By Benedicte Gravrand
GENEVA (TheStreet) -- Equipped with a couple of engineering degrees, Robert Page started his career at Lehman Brothers' interest rate derivative option desk. In the early 90s, the bank offered him the whole Yen derivative book to trade; he moved to Japan and built the book into a large business with 12 currencies.
"It was a very interesting time to begin trading in Asia," he says in a recent Opalesque TV interview. "I arrived in Japan the week that the Japanese Government Bonds market began its collapse of 1994. In my first week of trading, I learned that the market absolutely collapses for unforeseen events; that was my first trial by fire, the first time running a large amount of risk."
Page ended up being Lehman's most profitable trader.
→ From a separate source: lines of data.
Si 2.282 7.609 1.005
Si 1.844 11.368 1.113
Si 9.563 1.813 1.813
O 5.577 8.105 1.803
Si 5.471 5.272 2.039
Si 1.785 5.547 2.01
Si 9.545 9.603 1.971
Si 5.486 1.477 2.122
Si 1.834 1.852 2.208
Si 9.354 5.558 2.256
Si 5.535 9.688 2.272
Si 1.814 9.438 2.37
Si 7.581 1.736 3.259
Si 11.356 1.871 3.406
Si 7.372 5.633 3.438
Si 11.397 5.576 3.425
Si 7.607 9.671 3.394
Si 3.638 5.575 3.498
Si 11.337 9.466 3.512
Si 3.692 1.737 3.613
Si 3.688 9.574 3.726
Si 7.486 3.661 4.734
Si 7.485 7.632 4.717
Si 7.576 -0.049 4.82
Si 11.349 7.51 4.813
Si 11.361 11.458 4.78
Si 3.692 3.695 4.905
Si 11.373 3.714 4.853
Si 3.69 7.524 4.869
Si 3.635 -0.092 5.036
Si 9.4 7.538 6.138
Si 1.664 -0.113 6.248
Si 9.473 -0.103 6.19
Si 1.74 3.685 6.23
Si 5.633 3.673 6.213
Si 9.408 3.703 6.159
Si 1.728 7.538 6.185
Si 5.626 7.563 6.189
Si 5.647 11.431 6.217
Si 9.409 5.629 7.539
Si 1.7 9.476 7.533
Si 9.435 9.481 7.511
Si 1.716 1.78 7.607
Si 5.614 1.766 7.592
Si 9.446 1.794 7.569
Si 1.736 5.628 7.573
Si 5.638 5.626 7.55
Si 5.604 9.486 7.552
Si 3.668 1.744 8.919
Si 7.526 1.752 8.942
Si 3.687 5.627 8.912
Si 7.523 5.622 8.948
Si 11.346 5.625 8.922
Si 3.637 9.49 8.872
Si 7.526 9.484 8.91
Si 11.349 9.479 8.903
Si 11.357 1.772 8.956
Si -0.184 -0.171 10.312
Si 3.646 -0.178 10.284
Si 7.511 -0.169 10.322
Si -0.184 3.687 10.292
Si 3.672 3.668 10.253
Si 7.509 3.672 10.276
Si -0.184 7.577 10.271
Si 3.649 7.586 10.253
Si 7.519 7.572 10.28
Si 1.763 3.641 11.632
Si 9.427 3.628 11.615
Si 5.58 3.667 11.624
Si 5.569 7.642 11.611
Si 9.451 7.59 11.627
Si 1.752 -0.191 11.69
Si 5.55 -0.178 11.664
Si 9.445 -0.173 11.683
Si 1.737 7.542 11.655
Si 9.468 5.596 12.841
Si 5.516 5.672 12.846
Si 5.54 1.741 13.015
Si 1.744 5.565 12.961
Si 1.738 1.736 13.057
Si 9.435 1.742 13.054
Si 1.79 9.439 13.086
Si 5.6 9.502 13.114
Si 9.437 9.473 13.077
Si 7.496 5.747 14.036
Si -0.224 5.407 14.246
Si 3.676 5.643 14.316
Si -0.187 1.676 14.438
Si 7.461 1.7 14.366
Si 3.656 1.779 14.449
Si -0.167 9.391 14.406
Si 3.7 9.431 14.537
Si 7.541 9.601 14.516
Si 7.316 3.829 15.278
Si -0.146 7.326 15.529
Si 7.502 7.515 15.583
Si -0.183 -0.263 15.811
Si 3.711 -0.135 15.836
Si -0.275 3.577 15.832
Si 3.588 3.776 15.758
Si 3.71 7.438 15.883
Si 7.607 -0.027 16.041
Si 9.053 3.804 16.747
Si 5.611 4.403 16.795
Si 9.453 7.02 16.757
Si 5.76 6.756 16.951
Si 1.656 6.855 16.951
Si 1.732 0.096 17.075
H 1.719 1.595 17.083
Si 1.677 4.33 17.092
Si 5.573 -0.079 17.316
N 9.269 5.367 17.408
Si 9.662 -0.067 17.457
O 8.285 2.697 17.761
O 1.352 7.851 18.221
O 5.372 10.065 18.199
O 6.037 3.908 18.334
O 9.364 10.154 18.322
N 5.644 1.298 18.438
N 9.726 7.58 18.371
O 6.266 6.895 18.506
O 10.225 1.034 18.552
Si 6.892 2.551 18.611
O 1.933 3.626 18.556
Si 9.684 5.97 18.944
Si 1.833 -0.166 19.43
Si 9.359 8.908 19.366
O 11.105 5.39 19.467
O 3.454 8.58 19.517
Si 4.433 9.877 19.545
N 3.566 -0.168 19.615
Si 1.835 8.303 19.707
Si 4.527 1.261 19.804
Si 7.128 7.024 19.883
N 1.034 1.376 19.969
Si 1.878 2.935 20.038
N 7.757 8.633 19.959
Si 10.86 1.132 20.084
O 7.404 2.294 20.114
N 8.479 5.891 20.133
N 1.25 9.894 20.138
N 3.462 2.464 20.566
O 1.464 6.926 20.586
O 10.329 8.965 20.638
O 7.55 -0.327 20.786
O 10.606 -0.236 20.847
Si 0.454 5.631 20.811
O 5.41 9.67 20.817
O 10.152 2.337 20.927
H 6.139 6.797 20.939
O 1.269 4.183 20.98
Si 7.021 9.711 21.039
Si 7.052 1.155 21.24
N 5.372 1.137 21.35
Si -0.025 9.98 21.364
Si 9.037 5.606 21.734
N 10.771 5.857 22.044
H 2.939 0.487 22.15
Si 3.888 1.596 22.085
O 8.686 4.096 22.2
Si 9.279 2.596 22.28
F 0.425 8.676 22.256
O 7.988 1.615 22.476
O 8.104 6.64 22.575
O 7.35 9.239 22.572
O 0.562 10.969 22.685
Si 7.249 7.796 23.3
O 5.658 7.423 23.354
O 3.977 2.107 23.638
O 10.199 2.383 23.587
Si 10.97 6.135 23.741
H 1.264 4.684 23.772
Si 1.014 11.072 24.214
N 0.878 5.438 24.325
O 10.763 7.654 24.284
O 3.258 8.123 24.292
H 7.14 4.354 24.407
O 9.641 5.468 24.439
O 2.553 0.021 24.466
Si 4.725 7.537 24.668
Si 3.621 1.132 24.933
N 7.839 7.76 24.911
O 0.131 0.672 24.965
Si 10.477 1.73 25.034
N 0.882 9.554 25.043
N 7.147 4.974 25.205
Si 8.43 6.108 25.311
O 4.961 0.37 25.435
O 4.632 6.063 25.386
Si 10.943 8.811 25.395
O 9.796 9.953 25.442
Si 2.204 8.577 25.459
O 9.18 0.968 25.645
N 5.389 8.651 25.803
O 10.837 2.945 26.029
Si 1.375 5.616 25.965
Si 7.071 8.86 26.014
N 7.276 10.584 26.019
O 3.066 2.056 26.139
Si 5.769 5.19 26.181
O 1.802 7.16 26.151
Si 8.902 11.046 26.25
O 2.522 4.576 26.448
O 2.966 9.433 26.596
Si 5.951 -0.041 26.66
N 5.135 3.723 26.821
N 8.932 6.245 26.934
O 10.94 8.078 26.851
Si 3.435 3.368 27.033
N 0.041 5.362 27.034
Si 4.446 9.137 27.137
O 6.511 1.319 27.349
Si -0.399 3.736 27.385
O 6.333 6.079 27.432
Si 10.509 6.629 27.454
O 7.465 8.432 27.542
Si 6.116 2.791 27.939
Si 7.667 6.853 27.933
N 5.096 10.566 27.867
O 9.21 11.026 27.85
O 0.757 2.901 28.148
O 4.347 7.922 28.191
O 7.494 3.469 28.451
O 9.975 3.745 28.472
H 1.237 7.338 28.512
N 3.215 3.028 28.743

One of his most lucrative trades was on floors on Yen interest rate in the mid-90s. There was an element of arbitrage trading at the time. "What I took away from that," he notes, "is that sometimes models can be wrong and you really have to do your homework, extensive amount of research and then spot these opportunities."
Apart from the benefits of extensive research, his other lesson he gained from his experience is not to overtrade.
"Later on I moved to Credit Suisse, and there, they definitely had the appetite to run large risk, both in swaps and government bonds, in government bond futures," he explains. "What I found about running large positions is you don't need to overtrade them.
"You just have to do extensive research and be really confident in your position and that having done your homework allows you not to overtrade a good trade, and just sit back and let the trade work itself out. If you have done your work, you'll be the first or one of the early adopters of a trade, and then everybody who comes after will push your trade into profitability."
These lessons have taught him how to run significant positions in the macro space. Which is where he decided to go.
In 2012, together with Majed Sidani -- a Ph.D. and a veteran in financial research with experience at Lehman, Merrill Lynch and JP Morgan -- Page created SA2 Advisors, a London-based global macro investment management firm.
Their test case was Japan, as the Japanese equity market is "the poster child for why many models in equities don't work." This test case allowed them to find models that were much more responsive to equities.
"Japan still has challenges," Page says. So the country continues to provide them with insights into global markets.
Page and Sidani developed a model for forecasting Japanese equity returns for the long-term, and applied it to 40 to 50 countries, using the back pages of the Economist magazine. The model is designed for a country with declining growth and is applied to emerging economies or developed economies. It has shown to have a very good predictive power.
SA2's funds, the Bellwether Fund Core and the Bellwether Fund Plus, have returned 7% and 15.5% respectively since their February 2013 inception. Both are global fundamental quantitative macro funds, which use quantitative models for multi-asset trading in financial futures and government bonds based on macroeconomic fundamentals, and the Plus fund can be leveraged up to two times. They are listed in Opalesque's EManagers database.
The Core and the Plus funds returned 2.84% and 5.54% respectively in October. Comparatively, the Credit Suisse Global Macro hedge fund sub-index returned 1% (2.5% YTD) and the HFRX Macro: Multi-Strategy Index 0.66% (-3.39% YTD).
The partners at SA2 started trading 17 months ago; the return drivers were fixed-income and equities in Singapore in 2012, and equities in Southern Europe in 2013.
When you trade off fundamentals, there are a number of challenges, says Page. One of them is that you can typically be too early into trades -- a value trap.
"We have learned that one of the ways out of that is to not oversize things and to be very careful," he continues. "We had a small amount of exposure to Spain for the whole 17 months, and in Italy till the end of June.
"But by being early in small sizes, you don't need to have large positions to produce good returns, and that is why we like this marriage of fundamental and quantitative as a style." It is truly SA2's unique style, he adds.